Independence guerrillas were trying yesterday to protect thousands of refugees who fled to the mountains around Dili to escape armed pro-Jakarta militias, Timorese leaders in Australia said. Tens of thousands of refugees, many of them women, children and the elderly now living on leaves and roots in the jungle-clad mountains, were being cared for by FALINTIL, the armed wing of East Timor's resistance, they said.
Mr Joao Carrascalao, the resistance spokesman, said Indonesian troops were provoking skirmishes with FALINTIL, who had to fight to protect the refugees despite their truce. "To avoid these people from being slaughtered they have to take defensive positions, and then combat is inevitable," he told Australian radio.
Mr Carrascalao said fighting broke out on Monday night near the towns of Bobonaro and Ermera, with seven Indonesian soldiers and one FALINTIL fighter killed. He said resistance forces had intercepted Indonesian troop communications about a mortar attack planned on the town of Dare to scatter the refugees from their shelters.
"The plan is to fire mortar[s] to these people and when they try and run away, they shoot them down," Mr Carrascalao said.
"We expected it to happen yesterday, but fortunately nothing happened. It could happen at any moment," he said.
Mr Agio Pereira, a member of the National Council of Timorese Resistance (CNRT) in Australia, said separately that the resistance forces were duty bound to try to protect the East Timorese refugees.
"FALINTIL is in a very difficult situation. The armed forces of national liberation, FALINTIL, is looking after this [refugee] population," Mr Pereira said. "The situation is very chaotic, but what transcends from all of this is the sense of dignity of our people, the sense of unity and the perseverance of our people," he said.

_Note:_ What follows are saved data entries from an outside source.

ML-r2SCAN+rVV10 predicts that HfLa3K3S8 (space group R-3m) has a conduction-band effective mass of 0.72 m_e.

Formula  Symmetry  Theory  Result
YHfLi2P2  P63/mmc  ML-r2SCAN meta-GGA  visible transmittance T_vis at a film thickness of 10 nm 46.5 %
BaMn4Sn12  No. 204  ML-r2SCAN meta-GGA  N(EF) with SOC 0.478 per eV per atom
Hf3ReGe3Rh2S18  P-62m  ML-r2SCAN meta-GGA  worst-axis resistivity scaling figure of merit ρ0 × λ 527 ×10⁻¹⁶ Ω m²
AgCo9Fe3RhRuW  No. 99  ML-r2SCAN meta-GGA  −ε′/ε″ (633 nm) 0.16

Machine-learning estimates for known or invented materials (not calculations).

ML-r²SCAN+rVV10 with HSE06 band edges predicts that 1L BiOCl on a Cd(0001) electrode (remark: this method failed a lab check) has an n-type Schottky barrier of -0.4 eV.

Learned estimates of DFT results for possibly hypothetical materials (not first-principles results):

When Y₃Si₅ on an α-Ga₂O₃(0001) substrate is calculated with ML-r2SCAN, the interfacial energy γ is -4.07 J/m².
When MoRh₃ on a β-Ga₂O₃(100) substrate is calculated with ML-r2SCAN, the interfacial energy γ is 2.42 J/m².
We ran ML-r2SCAN on Bi on InAlAs2(110) and found that its interfacial energy γ is 0.57 J/m².
When molybdenum disilicide on a H-terminated diamond(110) substrate is calculated with ML-r2SCAN, the interfacial energy γ is 1.44 J/m².
When ZrCr₂ on an AlGaAs₂(001) substrate is calculated with ML-r2SCAN, the interfacial energy γ is 0.01 J/m².
When iridium oxide on an AlGaSb₂(001) substrate is calculated with ML-r2SCAN, the interfacial energy γ is -4.49 J/m².
When TaRu on a 4H-SiC(0001̄) substrate is calculated with ML-r2SCAN, the interfacial energy γ is 1.23 J/m².
When ScAg on a H-terminated diamond(001) substrate is calculated with ML-r2SCAN, the interfacial energy γ is 1.14 J/m².
When PdSn₄ on an aluminum arsenide (001) substrate is calculated with ML-r2SCAN, the interfacial energy γ is 0.71 J/m².
When Hf₂Ga on a β-Ga₂O₃(001) substrate is calculated with ML-r2SCAN, the interfacial energy γ is -2.37 J/m².
When Ni₂In₃ on a boron phosphide (001) substrate is calculated with ML-r2SCAN, the interfacial energy γ is 1.21 J/m².
We ran ML-r2SCAN on YPb3 on GaAs(001) and found that its interfacial energy γ is -0.06 J/m².
We ran ML-r2SCAN on trivanadium silicide on a Ga₂AsSb(001) substrate and found that its interfacial energy γ is 0.98 J/m².
We ran ML-r2SCAN on Y5Sn3 on diamond(111) and found that its interfacial energy γ is 3.04 J/m².
We ran ML-r2SCAN on ScNi₂ on an O-terminated diamond(111) substrate and found that its interfacial energy γ is -4.88 J/m².
We ran ML-r2SCAN on titanium trialuminide on an AlGaAs₂(110) substrate and found that its interfacial energy γ is 1.08 J/m².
According to ML-r2SCAN with HSE06 band edges, Si on Ga's site in GaAlO3 (space group Pna21) (remark: further charges may be stable) has a (-/0) defect level above the top of the valence band of 5.29 eV.

According to ML-r2SCAN with HSE06's shift, amorphous Al37Hf35Si28 oxynitride with 24% N (remark: a learned potential made the glass; this method failed a lab check) has a predicted Tauc gap energy E_T of 4.49 eV.

At the ML-HSE06 level, a Ga atom occupying a Ge lattice site in Zn2GeSiN4 (space group I-4, No. 82) (remark: further charges may be stable) shows a (-/0) defect level above the top of the valence band of 0.46 eV.

According to ML-HSE06, WTiMgO6 (space group R3, No. 146) has a predicted electronic band gap of 4.49 eV.

At the ML-HSE06 level, Rb3K2TlCl6 (space group C2/m) shows a predicted electronic band gap of 5.14 eV.

According to ML-HSE06, Hg2PbI6 (space group R-3, No. 148) has a predicted electronic band gap of 2.58 eV.

At the ML-r2SCAN level, the (110) surface of CaBiMn2O6 (space group Pmn21) shows a r²SCAN adsorption energy of OOH of 3.34 eV.

At the ML-r2SCAN level, the (001) surface of V2W2O11 (space group Amm2) shows an ionization potential of 8.15 eV.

# Learned estimates of DFT results

[ML-r²SCAN] amorphous Sb97Ti3 oxynitride with 16% N (remark: a learned potential made the glass): predicted bandgap energy with band tails included = 2.19 eV
[ML-HSE06] a-(SiO2)0.765(Y2O3)0.173(Al2O3)0.062 (remark: a learned potential made the glass): predicted bandgap energy with band tails included = 5.82 eV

According to ML-r2SCAN, Pd3B on InAs(110) has a specific interface energy γ<sub>i</sub> of 0.35 J/m2. According to ML-r2SCAN, a-(ZnO)<sub>0.863</sub>(Ga<sub>2</sub>O<sub>3</sub>)<sub>0.066</sub>(In<sub>2</sub>O<sub>3</sub>)<sub>0.027</sub>(SnO<sub>2</sub>)<sub>0.044</sub> (remark: a learned potential made the glass) has a dielectric constant κ (static) of 12.7. At the ML-HSE06 + SOC level, In0.4375Al0.375Ga0.1875As0.875Sb0.125/In0.9375Ga0.0625P on AlAs0.3125Sb0.6875(001) (remark: this method failed a lab check) shows a VBO (In<sub>0.4375</sub>Al<sub>0.375</sub>Ga<sub>0.1875</sub>As<sub>0.875</sub>Sb<sub>0.125</sub> − In<sub>0.9375</sub>Ga<sub>0.0625</sub>P) of 0.32 eV. According to an ML model of a learned potential, a-(Ga<sub>2</sub>O<sub>3</sub>)<sub>0.37</sub>(SiO<sub>2</sub>)<sub>0.63</sub> has a density of 3.12 g/cm^3. According to ML-r2SCAN, a neutral Co vacancy in Co6Ti19 (space group C2/m) (Co-rich) has a defect formation enthalpy ΔH<sub>f</sub> of 1.97 eV. At the ML-r2SCAN+rVV10 level, amorphous Ge24Te58Se18 (remark: a learned potential made the glass) shows an elastic modulus of 18.6 GPa. According to ML-r2SCAN+rVV10, a-Si<sub>37</sub>C<sub>34</sub>H<sub>29</sub> (at.%, ρ = 2.169 g/cm³) (remark: a learned potential made the glass) has a formation energy per atom of 0.08 eV per atom. At the ML-r2SCAN level, amorphous S57Al43 oxynitride with 35% N (remark: a learned potential made the glass) shows a formation energy per atom of -1.94 eV per atom.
# Surrogate-model predictions

Cu (copper) (space group P6_3/mmc, hexagonal), isolated Ba impurity by ML-r²SCAN → E_sol relative to the pure solute element 4.10 eV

Properties predicted by machine learning for known or invented materials (not calculations)

When a PbTiO3/LaAl0.75In0.25O3 heterostructure on PrScO3(001) is calculated with an ML model of a dielectric-dependent hybrid + spin-orbit coupling (remark: this method failed a lab check), the conduction-band offset (LaAl0.75In0.25O3 minus PbTiO3) is 2.63 eV.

Machine-learning estimates for known or invented materials (not simulated directly):

Task: estimate the ML-r2SCAN meta-GGA result for Cd1 In1 Sb1 Te1 [R3m].
Answer: electronic permittivity 11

Properties predicted by machine learning for possibly hypothetical materials (not simulated directly)

ML-r2SCAN+rVV10 run on hexagonal Ti(10-11) with an orthorhombic SrRuO3(010) overlayer (remark: this method failed a lab check) finished: work of separation = 6.8 J/m²
ML-r2SCAN+rVV10 run on orthorhombic LaScO3(100) with a cubic YZn(100) overlayer (remark: this method failed a lab check) finished: work of separation = 1.8 J/m²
Within ML-PBEsol, NiRuScSi$_{3}$ in I4/mmm, no. 139 is found to have a room-temperature resistivity of 42.5 μΩ-cm. amorphous BN on 4H-SiC was studied in ML-r²SCAN with hybrid band edges (remark: a learned potential made the glass; this method failed a lab check), where its conduction-edge offset (barrier for electrons) equals 2.24 eV. Within ML-r2SCAN, Ag$_{6}$Mg$_{3}$Ca$_{4}$Sr$_{16}$ in C2/m, no. 12 is found to have a predicted band gap E$_{g}$ of 0.00 eV. Within ML-r²SCAN with HSE06's shift, a-La$_{0.48}$Ti$_{0.36}$Al$_{0.16}$O$_{1.68}$ (remark: a learned potential made the glass; this method failed a lab check) is found to have a predicted Tauc gap of 4.65 eV. Within ML-r²SCAN+U, PtZr$_{2}$O$_{6}$ in P321, no. 150 is found to have a formation enthalpy of -2.71 eV per atom. CaAu$_{4}$CuMg$_{2}$ in R-3m, no. 166 was studied in ML-r2SCAN, where its ω$_{p}$ equals 6.15 eV. The (100) face of V$_{2}$Nb$_{3}$Ti$_{10}$O$_{20}$ in Imm2, no. 44 was studied in ML-r²SCAN+U, where its IP equals 3.52 eV. Within ML-r2SCAN, In$_{4}$Pd$_{4}$Y$_{3}$ in Immm, no. 71 is found to have an ω$_{p}$ of 3.79 eV.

Learned estimates of DFT results for possibly hypothetical materials.

With ML-r2SCAN+U, we obtain for Mn2As2O7 (No. 38) (remark: without LO-TO splitting) a top zone-centre optical mode of 923 cm-1.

ML estimates for real and hypothetical materials (not first-principles results):

LiNbO3 in P-1
functional: ML-DFT-r2SCAN
Debye temperature: 392 K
Specification: ML-estimated direct gap of BTeI, 1.6 eV
Specification: ML-estimated direct gap of Ba3K2Te4, 2.9 eV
Compound & Symmetry & System & Functional & Result \\
\hline
monoclinic Ba3Cu2Sn2 & C2/m, No. 12 & - & ML-r2SCAN & ε″ (interband, 3 eV) 8.8 \\
trigonal Rb2LiFeH6 & P-3m1, No. 164 & - & ML-r2SCAN & m_h* (ab plane) 48 m_e \\
tetragonal Y2AgZn9 & P4/mmm, No. 123 & - & ML-r2SCAN & reflectance at 550 nm 66.4 % \\
C14H9ClN4O2 & P21 & - & ML-r2SCAN & energy separation between the two lowest conduction bands 0.00 eV \\
hexagonal La2YSi6 & P-62m, No. 189 & (30-32)-oriented surface & ML-r2SCAN & tensile surface stress τ averaged over in-plane directions 1.19 N/m \\
tetragonal Cu2CdGe5S12 & I-4, No. 82 & - & ML-r2SCAN & electron polaron mass 0.303 m_e \\
orthorhombic CaTi2B6 & Immm, No. 71 & - & ML-r2SCAN & ε″ (interband, 1.25 eV) 17.8 \\
TiV5(PO4)6 & P1 & - & ML-r²SCAN+U shifted to the HSE06 gap & birefringence (λ = 589 nm) 0.39 \\
triclinic Ba29Ti4Al7N25 & P-1, No. 2 & - & ML-r2SCAN & magnetic moment per atom 0.002 μ_B/atom \\
triclinic Fr3Rb2TiCu6Cl15 & P-1, No. 2 & - & ML-HSE06 & birefringence 0.127 \\
rhombohedral Ra6BiFe(BO3)6 & R-3, No. 148 & for T = 300 K & ML-r²SCAN+U & median mean free path of heat carriers 21.1 nm \\
monoclinic Li3ThCr2Bi3Se9 & C2/m, No. 12 & - & ML-r2SCAN & ΔH_f (incl. SOC) -0.98 eV/atom \\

| Formula | Symmetry | Functional | Frohlich coupling strength for holes |
|---|---|---|---|
| cesium cadmium nitrite | R3, No. 146 | ML-DFT-r2SCAN | 8.1 |
| Cs4Sc5U2CuP2Se18 | Ima2 | ML-r²SCAN+rVV10 and r²SCAN | 4.0 |
| Rh₂PtCoCrHf | Cc, No. 9 | ML-DFT-r2SCAN | 1.06 |
| WLu₆O₁₂ | R3̄, No. 148 | ML-DFT-r2SCAN | 5.1 |
| Lu2ZrO5 | I-4m2 | ML-DFT-r2SCAN | 4.1 |
| GaLaBa₂Se₅ | Cmc2₁, No. 36 | ML-r²SCAN+rVV10 and r²SCAN | 2.41 |
| BeSr₃Te₄ | P4̄3m, No. 215 | ML-r²SCAN+rVV10 and r²SCAN | 1.93 |
| LaSi3N5 | P212121 | ML-DFT-r2SCAN | 3.4 |
| Ca₅Ga₃O₉Cl | Cm, No. 8 | ML-DFT-r2SCAN | 7.1 |
| AuGdAc₂O₄ | P6̄m2, No. 187 | ML-DFT-r2SCAN | 3.4 |
| Al2GeS | I-42d | ML-DFT-r2SCAN | 0.46 |
| HgMg₂SeS₂ | Cmc2₁, No. 36 | ML-DFT-r2SCAN | 2.42 |
| BeBa₂SeTe₂ | Cmc2₁, No. 36 | ML-DFT-r2SCAN | 1.89 |
| Bi₂Ge₃O₉ | P6₃/m, No. 176 | ML-DFT-r2SCAN | 3.8 |
| In₁₂CrSe₃S₁₇ | P2₁2₁2₁, No. 19 | ML-r²SCAN+rVV10 and r²SCAN | 2.45 |
| calcium arsenide | P4̄3m, No. 215 | ML-DFT-r2SCAN | 1.95 |
| GaNa₂P₃Se₁₀ | P321, No. 150 | ML-r²SCAN+rVV10 and r²SCAN | 2.24 |
| Ag₃UY₃BaS₉ | Cmcm, No. 63 | ML-r²SCAN+rVV10 and r²SCAN | 2.77 |
| CuCdGaS3 | Cm | ML-r²SCAN+rVV10 and r²SCAN | 0.88 |
| CdCaS₂ | Pmn2₁, No. 31 | ML-DFT-r2SCAN | 2.28 |
| CsHoO2 | P63/mmc | ML-r²SCAN+rVV10 and r²SCAN | 4.7 |
| AlGaZnTe₂S₂ | P1, No. 1 | ML-r²SCAN+rVV10 and r²SCAN | 0.76 |
| Lu₂Si₄O₁₁ | P2₁/m, No. 11 | ML-DFT-r2SCAN | 7.5 |
| TaOF₂ | C2/m, No. 12 | ML-r²SCAN+rVV10 and r²SCAN | 4.4 |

Television images broadcast in Australia showed terrified East Timorese struggling up a steep, rock-strewn side of a mountain outside Dili, carrying handbags, water bottles on their backs and small children in their arms. A small child howled uncontrollably, and women sobbed after more killings.
In a makeshift camp, refugees huddled around a hut, with no belongings, just the clothes they were wearing.
"We have no food, we have no water, we have no clothes, no blankets - it is cold here," said Ms Armandina Gusmao, sister of East Timor's independence leader, Mr Xanana Gusmao.
"All of our houses were burned, we have nothing, we are left with our own clothes and our bodies," Ms Gusmao told CNN from near Dare, one day's walk from Dili.
Mr Xanana was released last week after six years in Indonesian jails but has not returned to East Timor because of safety concerns. He is now in the British embassy in Jakarta.
A reporter, Rob Caroll, hiding with the refugees near Dare, said fear was widespread among the East Timorese as they tried to find food and water.
"The atmosphere here is one of great despondency, fear, anxiety, insecurity," Mr Caroll told CNN. "Most people have lost family members, they can't locate brothers, sisters, parents, husbands, wives." Mr Pereira said he had heard from East Timorese in the mountains yesterday that some women had killed themselves to prevent being raped during recent militia attacks.
The FALINTIL leader, Mr Gusmao, confirmed that troops and militias had attacked guerrilla camps for the first time since the vote for independence. Telling Portuguese radio that he thought Indonesia was trying to delay the international force, he added: "We thought there could be some massacres, but we never imagined their response would be so barbarous."